I can't provide explanations of all the steps, but I can explain a few and do some research of my own.
BVH stands for Bounding Volume Hierarchy. It is a method of grouping up the parts of your scene into bounding volumes so that Cycles only has to be concerned with objects within a BV that the current ray intersects. This speeds up render times by eliminating unnecessary collision checking. It does add a very small amount of extra time at the beginning of the render though to build
the BVH (i.e. split up the objects).
For more on BVH check out this answer.
Path [Ray] Tracing:
Ray tracing is the actual rendering, all the previous steps are simply getting the scene ready to render. Ray tracing is the process of calculating the paths of light photons (called rays or sometimes paths) through the scene.
Cycles is what is called a backwards ray tracing engine. This is because instead of tracing the rays trough the scene starting a the light source, cycles traces the rays backwards starting from the camera. This eliminates having to waste time calculating rays that never hit the camera.
To visualize how this works say we are rendering a 16 x 9 px image. Now imagine that a 16 x 9 pixel grid is overlaid over the camera view. The way cycles computes the final render is by shooting a ray at the center of each pixel.
The path of this ray is then traced through the scene, interacting with the surfaces or volumes of the objects in the scene according to their shaders.
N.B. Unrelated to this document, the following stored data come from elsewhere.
Simulation summary

| Crystal | Space group | Case | Method | Remark | Result | experimental value |
|---|---|---|---|---|---|---|
| In3Al3P2As4 | Cm | +0.8% biaxial strain in the (010) plane | GGA-PBEsol | - | CBM effective mass 0.07 m_e | - |
| Al8C3Ge3 | C2/m | - | GGA-PBEsol | - | crystal density 3.510 g/cc; average nearest-neighbour interatomic distance 2.102 Å; a 20.28 Å; b-axis length 3.267 Å; cell length c 6.849 Å; cell angle beta (conventional cell) 101.7 deg | - |
| CdZnO2 | R-3m | keeping the MgZnO2 lattice | r²SCAN | - | CBM effective mass 0.23 m_e | - |
| HgCdSeTe | R3m | - | GGA-PBE | without LO-TO splitting | highest-frequency Γ mode without LO–TO splitting 149 1/cm | - |
| LaCoCu | Pnma | - | GGA-PBE | - | volume per atom 18.4 A^3/atom | - |
| Cd5MgTe6 | C2/m | - | GGA-PBE | - | volume per atom 29.4 A^3/atom | - |
| MgSn2O5 | Cmcm | -1% uniaxial deformation along [010] | MACE-MPA-0+D3(BJ) (machine-learned potential) | - | strain energy E_s 0.775 meV/atom; uniaxial stress σ (positive in tension) -1.886 GPa | - |
| bismuth chromite | R32 | - | GGA-PBEsol | - | elastic modulus C44 50.74 GPa; highest spin moment of any atom 2.385 Bohr magnetons | BiCrO3 (C2/c): ordered moment = 2.55 μB (for Cr, by neutron diffraction) |
| SrHfTe6 | - | 2D form, ε_biax = +1% in plane | BLYP | - | density of states N(E) averaged over approximately E_F ± 0.2 eV 0.509 states/eV per atom; strain energy E_s 2.148 meV/atom; mean normal membrane stress (tension positive) 1.359 N/m | - |
| Dy3Ni6Ga2 | Im-3m | - | GGA-PBE | - | volume per atom 15.9 A^3/atom | - |
| Ga2AlPAs2 | P3m1 | biaxially strained by +1% in the (0001) plane, cell otherwise fixed | HSE06@PBE | - | theoretical band gap 1.39 eV | - |
| epsilon-FeSi-type nickel monosilicide | - | +3% uniaxial deformation along [110] | GGA-PBE | - | crystal density 6.215 g/cc; average nearest-neighbour interatomic distance 2.362 Å; smallest first-neighbour distance of silicon 2.356 Å; d_max from Si to its first coordination shell 2.474 Å; mean ε_trans -1.196 % | unstrained NiSi (Pnma): density = 5.92 g/cm³ |
| ZrPtS2Se2 | P2/m | - | LDA | - | volume per atom 20.7 A^3/atom | - |
| MgZnO2 | R-3m | -3% uniaxial deformation along [0001], cell otherwise fixed | HSE06@PBE | - | theoretical minimum direct energy gap 5.103 eV | MgZnO2 (alloy, P63mc): band gap = 4.5 eV (film) |
| MnFePdNi5 | P4/mmm | - | PW91 | - | density of states N(E) averaged over approximately E_F ± 0.2 eV 0.731 states/eV per atom; spin polarization P close to the Fermi level -37.30 %; highest spin moment of any atom 3.238 Bohr magnetons | - |
| TaTiPd2Si4 | Pm | pressurized to 5 GPa | GGA-PBE | - | a 4.750 Å; b-axis length 3.661 Å; cell length c 6.804 Å; crystal density 7.777 g/cc; average nearest-neighbour interatomic distance 2.478 Å; smallest first-neighbour distance of palladium 2.450 Å | - |
| Sc3InAl3N7 | I4mm | under +6.75% shear between [110] and [001] | GGA-PBEsol | - | strain energy E_s 25.89 meV/atom; shear stress τ 11.88 GPa | - |
| B2 YZn | Pm-3m | - | PET-OMAD-S (machine-learned potential) | - | polycrystalline shear modulus in the Voigt-Reuss-Hill approximation 30.30 GPa; Young's modulus E in the Hill approximation 77.68 GPa; elastic modulus C11 83.12 GPa; elastic modulus C12 47.38 GPa; elastic modulus C44 43.16 GPa; Poisson's ratio (Hill) 0.282 | C11 = 99.7 GPa (single crystal, single-crystal measurement), C12 = 46.5 GPa (single crystal, single-crystal measurement), C44 = 47.3 GPa (single crystal, single-crystal measurement) |
| cubic PbZrO3 | Pm-3m | started as Pm-3m | MACE-MPA-0 (machine-learned potential) | - | formation enthalpy -2.54 eV/atom | - |
| Ti2WNbRu4 | Pmmm | - | GGA-PBE | - | incompressibility 240 GPa | - |
| TiSiO4 | C2 | -1% biaxial strain in the (001) plane | GGA-PBEsol | doubtful | direction-averaged hole mass m_h (harmonic mean) 1.932 m_e | - |
| NaVO2 | R-3m | (001) in-plane biaxial strain of +3% | GGA-PBEsol | not the ground state; without LO-TO splitting | highest-frequency Γ mode without LO–TO splitting 517 1/cm | - |
| strontium acetylide-II | - | -3% uniaxial deformation along [001] | optB88-vdW | - | CBM effective mass 0.49 m_e | - |
| Zr3Si5C8 | P3m1 | - | r²SCAN | - | theoretical band gap 1.04 eV | - |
Calculated properties

When Sn-vacancy-assisted migration of Sn-site Sc in rutile stannic oxide (5- charge state) is calculated with CCSD(T) embedded in RPA+ (remark: r2SCAN's barrier changed by -0.33 eV from the smaller supercell to the larger, so it may not be converged in the cell's size; The guest and the vacancy have formal charges of one sign, so they may repel, and be kept together only by the definition; r2SCAN's value in the smaller cell, where this and the later corrections are taken, differs from the larger cell's by 0.34 eV; this method missed its lab check), the ΔEm for three-dimensional migration is 2.66 eV.
We ran r²SCAN with HSE06 band edges on substitutional N on the O site in KNa2BO3 (Pmmn) (Wyck. 4f, x/a = 0.54, y/b = 0.25, z/c = 0.66) and found that its donor level (+1/0) above Ev is 0.02 eV, its donor level (+1/0) below Ec is 4.66 eV, its acceptor level (0/−1) above Ev is 3.16 eV and its acceptor level (0/−1) below Ec is 1.52 eV.
We ran r²SCAN on the (1 0 0) surface plane of Heusler Pd2TiAl (Fm-3m) (terminated by half a plane of Pd, with TiAl beneath) and found that its surface energy per unit area is 2.09 J m-2.
We ran r²SCAN+rVV10 on the (100) surface of AuI (P42/ncm) (ending in half a plane of Au over I, from the bulk band edges) and found that its ionization potential is 5.41 eV.
We ran r²SCAN on a neutral Ge vacancy in zinc-blende GeSi (Ge-rich conditions) (remark: ends as Si on Ge's site beside a vacancy of Si) and found that its formation energy before relaxation is 4.25 eV and its variation of the total magnetic moment is 0.0 μB.
We ran r²SCAN with HSE06 band edges on interstitial O in orthorhombic calcium zirconium oxide and found that its number of unpaired spins in charge state +3 is 1, its number of unpaired spins in charge state +2 is 0.00, its number of unpaired spins in charge state +1 is 1, its number of unpaired spins in charge state 0 is 0.00 and its number of unpaired spins in charge state -2 is 0.00.
When a configurationally random alloy of Co0.5Rh1.5MnGe (Fm-3m) is calculated with r²SCAN, the mean magnitude of ms(Co) inside atomic spheres is 1.48 μB, the mean magnitude of ms(Rh) inside atomic spheres is 0.42 μB and the mean magnitude of ms(Mn) inside atomic spheres is 3.69 μB.
We ran r²SCAN with HSE06 band edges on substitutional Li on the Cd site in Mg5CdO6 (C2/m) (remark: further charges may be stable) and found that its ZPL (e⁻ capture at q = 0) is 3.91 eV, its Franck–Condon shift for electron capture at charge 0 is 1.23 eV, its avg. phonon energy (e⁻ capture at q = 0) is 64 meV, its Huang–Rhys factor (lower bound) for electron capture in the 0 charge state is 19.3, its classical barrier for nonradiative electron capture in the 0 charge state is 1.45 eV and its vertical emission energy for radiative electron capture by the 0 state is 2.67 eV.
When substitutional Si on the Zr site adjacent to substitutional Mg on the Zr site in monoclinic zirconium dioxide (P2_1/c) is calculated with HSE06 (remark: the host may rearrange around Mg_Zr–Si_Zr(+1); a lower state of Mg_Zr–Si_Zr(+1) may be missing), the spin magnetic moment in the +1 charge state is 1 μB.
When Si diffusing interstitially in zinc telluride (2+ charge state) is calculated with HSE06, the ΔEm for 3D migration is 1.28 eV.
When the (0 1 0) surface plane of Ge4TeSe3 (Pmn2_1) (terminated by 2 Ge, with 2 Se beneath) is calculated with r²SCAN+rVV10, the surface energy per unit area is 0.36 J m-2.
We ran HSE06 on Mo diffusing interstitially in rutile titania (P4_2/mnm) (6+ charge state) (remark: r2SCAN's barrier changed by +0.97 eV from the smaller supercell to the larger, so it may not be converged in the cell's size) and found that its migration energy barrier along the [1 -1 0] direction is 1.22 eV.
When the (1 0 0) surface plane of tetragonal lanthanum oxyfluoride (LaOF-terminated, with LaOF beneath) is calculated with r²SCAN, the out-of-plane displacement of outer lanthanum atoms (positive away from the slab centre) is -0.16 Å, the out-of-plane displacement of outer oxygen atoms (positive away from the slab centre) is -0.05 Å and the out-of-plane displacement of outer fluorine atoms (positive away from the slab centre) is -0.09 Å.
When the (1 1 0) surface plane of Ca2PtO4 (Pbam) (Ca-terminated, with O beneath) is calculated with r²SCAN, the surface energy per unit area is 1.59 J m-2.
When a configurationally random alloy of Ca2Ni0.5Co0.5WO6 (P2_1/c) is calculated with r²SCAN+U, the alloy mixing energy E_mix is 0.2 meV/atom, the mixing enthalpy interaction parameter is 0.008 eV per shared site, the calculated density is 6.01 g/cm^3 and the excess volume relative to Vegard's law is 0.0 %.
When the (1 1 -1) surface plane of ZrSi2O6 (C2/c) (O-terminated, with Si beneath, from the bulk band edges) is calculated with HSE06, the electron affinity χ is 2.67 eV.
We ran r²SCAN on the (10-10) surface of LaNiP (P63/mmc) (ending in half a plane of La over NiP) and found that its out-of-plane displacement of outer lanthanum atoms (positive away from the slab centre) is -0.26 Å.
When the (0 1 0) surface plane of ZrFe4Si2 (Pnnm) (terminated by half a plane of Zr, with Fe beneath) is calculated with r²SCAN, the surface energy per unit area is 2.31 J m-2.
When Si on Ga's site next to Sn on Ga's site in beta-Ga2O3 (C2/m) is calculated with HSE06, the spin magnetic moment in the +2 charge state is 0 μB.
When the (10-10) surface plane of SrMg2 Laves phase (Sr2Mg-terminated, with 2 Mg beneath) is calculated with r²SCAN, the average surface stress (fxx + fyy)/2 (positive in tension) is 0.5 N/m.
We ran r²SCAN+rVV10 on ScTeSe4 (C2/m) and found that its energy of exfoliation is 20.1 meV Å⁻², its exfoliation energy per atom is 86 meV/atom, its monolayer DOS at EF is 0.60 per eV per atom, its Φ_monolayer is 6.15 eV and its monolayer thickness between outermost atomic centers is 3.23 Å.
We ran HSE06 on a learned potential's paths on Bi migration by the interstitial mechanism in rhombohedral Bi2Se3 (R-3m) (charge: 3, path: the easiest) and found that its diffusion barrier is 1.06 eV.
We ran r²SCAN with HSE06 band edges on Mg vacancy in Mg2B24C (P-4n2) (site 2c at 0 0.5 0.25) (remark: further charges may be stable) and found that its double acceptor level (−1/−2) above Ev is 0.21 eV and its double acceptor level (−1/−2) below Ec is 3.18 eV.
When a H interstitial defect in BaTaF7 (Pa-3) is calculated with r²SCAN with HSE06 band edges, the transition level (+1/−1) above Ev is 6.14 eV and the transition level (+1/−1) below Ec is 1.93 eV.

The path will stop when either 1. the ray has hit a lamp or emission shader, 2. the ray will not hit any more objects on it's current trajectory, or 3. the ray has completed a maximum number of bounces. Cycles will then compute the color of that pixel based on the emission strength and color of the final medium it hit, the colors of the mediums it interacted with along the way, and the length of the ray.
However, if cycles only shot one ray per pixel you would end up with a pretty terrible looking result. After all, if a surface is 50% diffuse and 50% glossy, that one ray can't act both ways, it has to choose one. Not to mention more complicated shader node trees, or even the fact that many shaders (like diffuse) introduce a random element to the bounce of a ray. This is solved by sending multiple rays per pixel and averaging the RGB values of each ray. You can change the number of rays cycles shoots per pixel by changing the number of samples.